The Credit Card Accountability Responsibility and Disclosure Act, which went into effect a year ago, banned some of the worst practices:

  • Rate hikes for no reason.
  • Universal default, which allowed card issuers to raise your rates if you fell behind with another lender.
  • Repeated approval of over-limit transactions in order to charge multiple fees.
  • Ever-moving due dates and due times, which meant you could be slapped with a late fee if your payment didn't reach the card's processing company by a certain time of day.

Some have claimed that the Credit CARD Act caused card issuers to slash credit limits, raise interest rates and precipitously close accounts. The reality is more nuanced. Card companies began reducing credit limits, closing accounts and raising rates when the credit crunch began in late 2007, well before the act was passed. The recession accelerated those trends.

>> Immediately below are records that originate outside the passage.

Predictions of a model fitted to DFT for possibly hypothetical materials:

(20-1)-oriented BiSc$_{3}$S$_{6}$ surface (P2$_{1}$/m)
functional: ML-r²SCAN+rVV10
IP: 5.69 eV

Cu$_{2}$Cd$_{2}$O$_{5}$ (R-3m)
functional: ML-DFT-HSE06
predicted bandgap: 1.28 eV

Fe$_{2}$SnGa (P4/mmm)
functional: ML-DFT-r2SCAN
bulk modulus K: 104 GPa

(001)-oriented Ba$_{2}$ZnO$_{3}$ surface (Immm)
functional: ML-DFT-r2SCAN
IP: 2.58 eV

SrIn2Se2S2 (Cccm)
functional: ML-r²SCAN and r²SCAN+rVV10
ε(0): 10.4

ReGe2 (I4/mcm), (110) surface
functional: ML-RPBE
ΔE_O (RPBE): 0.22 eV

Li$_{2}$TiTlReO$_{8}$ (P4/mmm), neutral V$_{\mathrm{O}}$ defect, O-rich
functional: ML-DFT-r2SCAN
defect formation enthalpy ΔH$_{f}$: 1.00 eV

LaPt$_{2}$(110) (Fd-3m)/CdSe(110) (F-43m) contact
functional: ML-r²SCAN+rVV10 with HSE06 band edges
remark: this method failed a lab check
electron barrier height: -0.16 eV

The Credit CARD Act definitely cut into issuers' revenue. According to a report by the Office of the Comptroller of the Currency, card companies' income from over-limit fees virtually disappeared in the year after the law went into effect and issuers were required to get consumers' consent before approving over-limit transactions. Late-fee revenue dropped in half after issuers were required to fix due dates and due times were eliminated.

The issuers knew their revenue was in peril, of course, and that interest rate hikes would be much tougher under the law, so they raised rates on many accounts before the law kicked in.

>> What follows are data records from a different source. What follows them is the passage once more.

In0.3125Al0.3125Ga0.375As0.3125Sb0.6875/indium arsenide heterojunction on a (001) InAs substrate
functional: ML-HSE06 + SOC
remark: this method failed a lab check
barrier height for holes going from In0.3125Al0.3125Ga0.375As0.3125Sb0.6875 to InAs: 0.4 eV

GaSb0.25As0.75/GaP0.0625As0.9375 heterojunction on a (001) AlP0.3125Sb0.6875 substrate
functional: ML-HSE06 + SOC
remark: this method failed a lab check
barrier height for holes going from GaAs0.75Sb0.25 to GaAs0.9375P0.0625: 0.1 eV

Ga0.4375Al0.5625As/Ga0.375Al0.625As heterojunction on a (110) GaAs substrate
functional: ML-HSE06 + SOC
remark: this method failed a lab check
barrier height for holes going from Al0.5625Ga0.4375As to Al0.625Ga0.375As: 0.0 eV

Zn0.375Cd0.625S0.6875Te0.3125/Zn0.0625Cd0.3125Mg0.625Se heterojunction on a (110) CdS0.5625Se0.4375 substrate
functional: ML-HSE06 + SOC
remark: this method failed a lab check
barrier height for holes going from Zn0.375Cd0.625S0.6875Te0.3125 to Zn0.0625Cd0.3125Mg0.625Se: 0.8 eV

Hg0.6875Cd0.3125S0.8125Se0.1875/InAs0.875Sb0.125 on Zn0.625Cd0.375Se(001)
functional: ML-HSE06 + SOC
remark: this method failed a lab check
barrier height for holes going from Hg0.6875Cd0.3125S0.8125Se0.1875 to InAs0.875Sb0.125: -0.9 eV

In0.625Al0.375As0.375P0.625/Al0.375Ga0.625As0.9375P0.0625 heterojunction on a (110) InP substrate
functional: ML-HSE06 + SOC
remark: this method failed a lab check
barrier height for holes going from In0.625Al0.375As0.375P0.625 to Al0.375Ga0.625As0.9375P0.0625: -0.3 eV

In0.25Ga0.75As/In0.5625Al0.4375P on InP(001)
functional: ML-HSE06 + SOC
remark: this method failed a lab check
barrier height for holes going from In0.25Ga0.75As to In0.5625Al0.4375P: 0.6 eV

In0.75Al0.25P0.9375Sb0.0625/Hg0.4375Cd0.5625S on InAs0.5625P0.4375(001)
functional: ML-HSE06 + SOC
remark: this method failed a lab check
barrier height for holes going from In0.75Al0.25P0.9375Sb0.0625 to Hg0.4375Cd0.5625S: 0.6 eV

gallium antimonide/Al0.9375In0.0625As heterojunction on a (001) AlAs0.625P0.375 substrate
functional: ML-HSE06 + SOC
remark: this method failed a lab check
barrier height for holes going from GaSb to In0.0625Al0.9375As: 1.7 eV

InAs0.25P0.75/CdS0.9375Te0.0625 on In0.875Ga0.125As(001)
functional: ML-HSE06 + SOC
remark: this method failed a lab check
barrier height for holes going from InAs0.25P0.75 to CdS0.9375Te0.0625: 0.7 eV

AlAs0.875Sb0.125/Al0.1875Ga0.8125As0.875P0.125 on GaP(001)
functional: ML-HSE06 + SOC
remark: this method failed a lab check
barrier height for holes going from AlAs0.875Sb0.125 to Al0.1875Ga0.8125As0.875P0.125: -0.1 eV

GaSb0.75As0.25/Ga0.625Al0.375Sb heterojunction on a (110) GaAs0.5P0.5 substrate
functional: ML-HSE06 + SOC
remark: this method failed a lab check
barrier height for holes going from GaAs0.25Sb0.75 to Al0.375Ga0.625Sb: 0.0 eV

But Warren said the comptroller study, and the bureau's analysis of data supplied by the largest credit card issuers, show that the Credit CARD Act was still beneficial to consumers.

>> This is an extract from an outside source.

According to ML-r²SCAN+rVV10 and r²SCAN, Mo2SeO3 (space group P-6m2) has a maximum thickness-shear-mode (TSM) coupling coefficient k² of 0.3 %.
According to ML-r²SCAN+U and PBEsol+U, Sr3HfMo2O9 (space group C2) has a maximum thickness-shear-mode (TSM) coupling coefficient k² of 0.5 %.
At the ML-r2SCAN level, SiAsN₃ (space group P2₁) shows a maximum thickness-shear-mode (TSM) coupling coefficient k² of 2.6 %.
At the ML-r²SCAN+rVV10 and r²SCAN level, Sr₂MgNAs (space group P2₁2₁2₁) shows a maximum thickness-shear-mode (TSM) coupling coefficient k² of 2.3 %.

"The data indicates that the overall cost of credit cards did not go up," Warren said. "The pricing is just more visible upfront."

Hacking through the gobbledygook

But there is still work to be done, thanks to that fine-print shrubbery that Warren wants to chop down.

"Today it is not possible to look at four credit card agreements and tell which one is cheaper," Warren said. "Part of the reason is that agreements are still too long and complicated."

The same is even more true of mortgage agreements. Warren said that the agencies responsible for two forms provided to consumers have been in negotiations to combine the forms -- for the past 15 years. Instead "the forms have been revised to become longer and more complicated," she said.

Cutting through the bureaucracy is something the nascent bureau can do, since it will take over consumer protection responsibilities that are currently scattered among seven agencies.

That is, of course, exactly what scares the banks, which are used to ineffective, understaffed consumer protection departments hidden in the agencies' backwaters.

Equally scary is that the bureau may be headed by a plain-spoken, personable "granny" who understands exactly how tough it is for consumers today and who wants financial products that can help them rather than make things worse.

For her part, Warren seems to relish the challenge.

"I have so much fun doing this," she said. "I get up every morning looking forward to this."